▶ [Problem details]
Using the agreement excerpt below, answer these questions, marking your answers the same way.
(a) Which of Mr. Baughman's rights inure to the benefit of his widow or other representatives upon his death?
(b) In what two ways may a successor to the Company's business assume the Company's obligations?
(c) What is the heading of section 8?

━━━━━ Document passage ━━━━━

7. NON-ASSIGNMENT. This Agreement and all of Mr. Baughman's rights
--------------
and obligations hereunder are personal to Mr. Baughman and shall not be
assignable; provided, however, that upon his death all of Mr. Baughman's rights
-------- -------
to cash payments under this Agreement shall inure to the benefit of his widow,
personal representatives, designees or other legal representatives, as the case
may be. Any person, firm or corporation succeeding to the business of the
Company by merger, purchase, consolidation or otherwise shall assume by contract
or operation of law the obligations of the Company hereunder, provided, however,
-------- -------
that the Company shall, notwithstanding such assumption, remain liable and
responsible for the fulfillment of its obligations under this Agreement.
8. ARBITRATION.
-----------
a. Subject to Sections 5.c. and 6.i. hereof, the Company and Mr.

━━━━━ Data extract ━━━━━

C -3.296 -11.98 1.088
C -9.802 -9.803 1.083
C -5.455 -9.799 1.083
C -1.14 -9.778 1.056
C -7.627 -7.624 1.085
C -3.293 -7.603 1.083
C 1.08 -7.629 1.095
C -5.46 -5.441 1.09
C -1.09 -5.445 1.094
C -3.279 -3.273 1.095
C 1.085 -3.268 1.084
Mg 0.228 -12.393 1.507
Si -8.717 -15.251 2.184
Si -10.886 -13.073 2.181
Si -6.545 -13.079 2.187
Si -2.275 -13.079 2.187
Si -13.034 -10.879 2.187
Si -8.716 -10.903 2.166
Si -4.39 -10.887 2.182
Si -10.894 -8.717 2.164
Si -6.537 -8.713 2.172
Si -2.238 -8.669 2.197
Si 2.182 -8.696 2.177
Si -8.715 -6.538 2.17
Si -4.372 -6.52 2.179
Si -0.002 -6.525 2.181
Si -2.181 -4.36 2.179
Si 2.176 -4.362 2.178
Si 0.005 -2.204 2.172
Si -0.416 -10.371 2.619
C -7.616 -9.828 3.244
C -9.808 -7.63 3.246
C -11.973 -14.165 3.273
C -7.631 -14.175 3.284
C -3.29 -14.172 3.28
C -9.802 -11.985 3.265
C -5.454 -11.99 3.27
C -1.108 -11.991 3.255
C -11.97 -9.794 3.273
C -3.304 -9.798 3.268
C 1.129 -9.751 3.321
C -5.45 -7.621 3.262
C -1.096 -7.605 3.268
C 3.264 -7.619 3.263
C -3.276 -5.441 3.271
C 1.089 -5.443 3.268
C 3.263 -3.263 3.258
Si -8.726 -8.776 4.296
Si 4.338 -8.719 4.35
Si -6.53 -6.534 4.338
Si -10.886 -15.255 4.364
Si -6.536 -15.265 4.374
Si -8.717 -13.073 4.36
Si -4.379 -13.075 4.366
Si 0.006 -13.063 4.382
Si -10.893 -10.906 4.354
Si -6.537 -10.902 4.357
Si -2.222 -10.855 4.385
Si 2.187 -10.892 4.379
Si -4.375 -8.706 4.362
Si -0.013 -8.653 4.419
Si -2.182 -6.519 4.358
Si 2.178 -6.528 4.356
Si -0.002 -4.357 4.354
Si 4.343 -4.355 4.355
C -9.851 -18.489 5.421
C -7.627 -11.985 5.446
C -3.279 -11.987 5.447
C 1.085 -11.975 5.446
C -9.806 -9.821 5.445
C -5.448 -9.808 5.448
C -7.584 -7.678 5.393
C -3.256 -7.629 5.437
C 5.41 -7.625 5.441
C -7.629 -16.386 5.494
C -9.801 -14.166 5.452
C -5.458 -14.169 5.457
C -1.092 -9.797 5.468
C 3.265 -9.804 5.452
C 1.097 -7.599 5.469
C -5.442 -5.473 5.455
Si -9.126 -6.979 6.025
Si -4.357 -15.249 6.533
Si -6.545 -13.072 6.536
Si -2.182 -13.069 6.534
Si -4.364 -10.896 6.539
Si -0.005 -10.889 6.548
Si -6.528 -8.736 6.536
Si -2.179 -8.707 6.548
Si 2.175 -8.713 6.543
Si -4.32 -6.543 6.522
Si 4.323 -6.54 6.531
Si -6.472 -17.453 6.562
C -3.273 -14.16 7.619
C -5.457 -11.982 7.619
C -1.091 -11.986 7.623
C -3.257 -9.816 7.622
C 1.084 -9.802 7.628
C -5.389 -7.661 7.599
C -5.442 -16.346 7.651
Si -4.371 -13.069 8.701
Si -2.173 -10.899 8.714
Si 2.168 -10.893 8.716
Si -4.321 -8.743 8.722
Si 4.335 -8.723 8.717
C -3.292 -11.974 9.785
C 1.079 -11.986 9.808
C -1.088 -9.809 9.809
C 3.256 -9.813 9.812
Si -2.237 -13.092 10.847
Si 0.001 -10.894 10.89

━━━━━

▶ [Solution for this task]
(a) All of his rights to cash payments under the Agreement.
(b) By contract or by operation of law.
(c) ARBITRATION.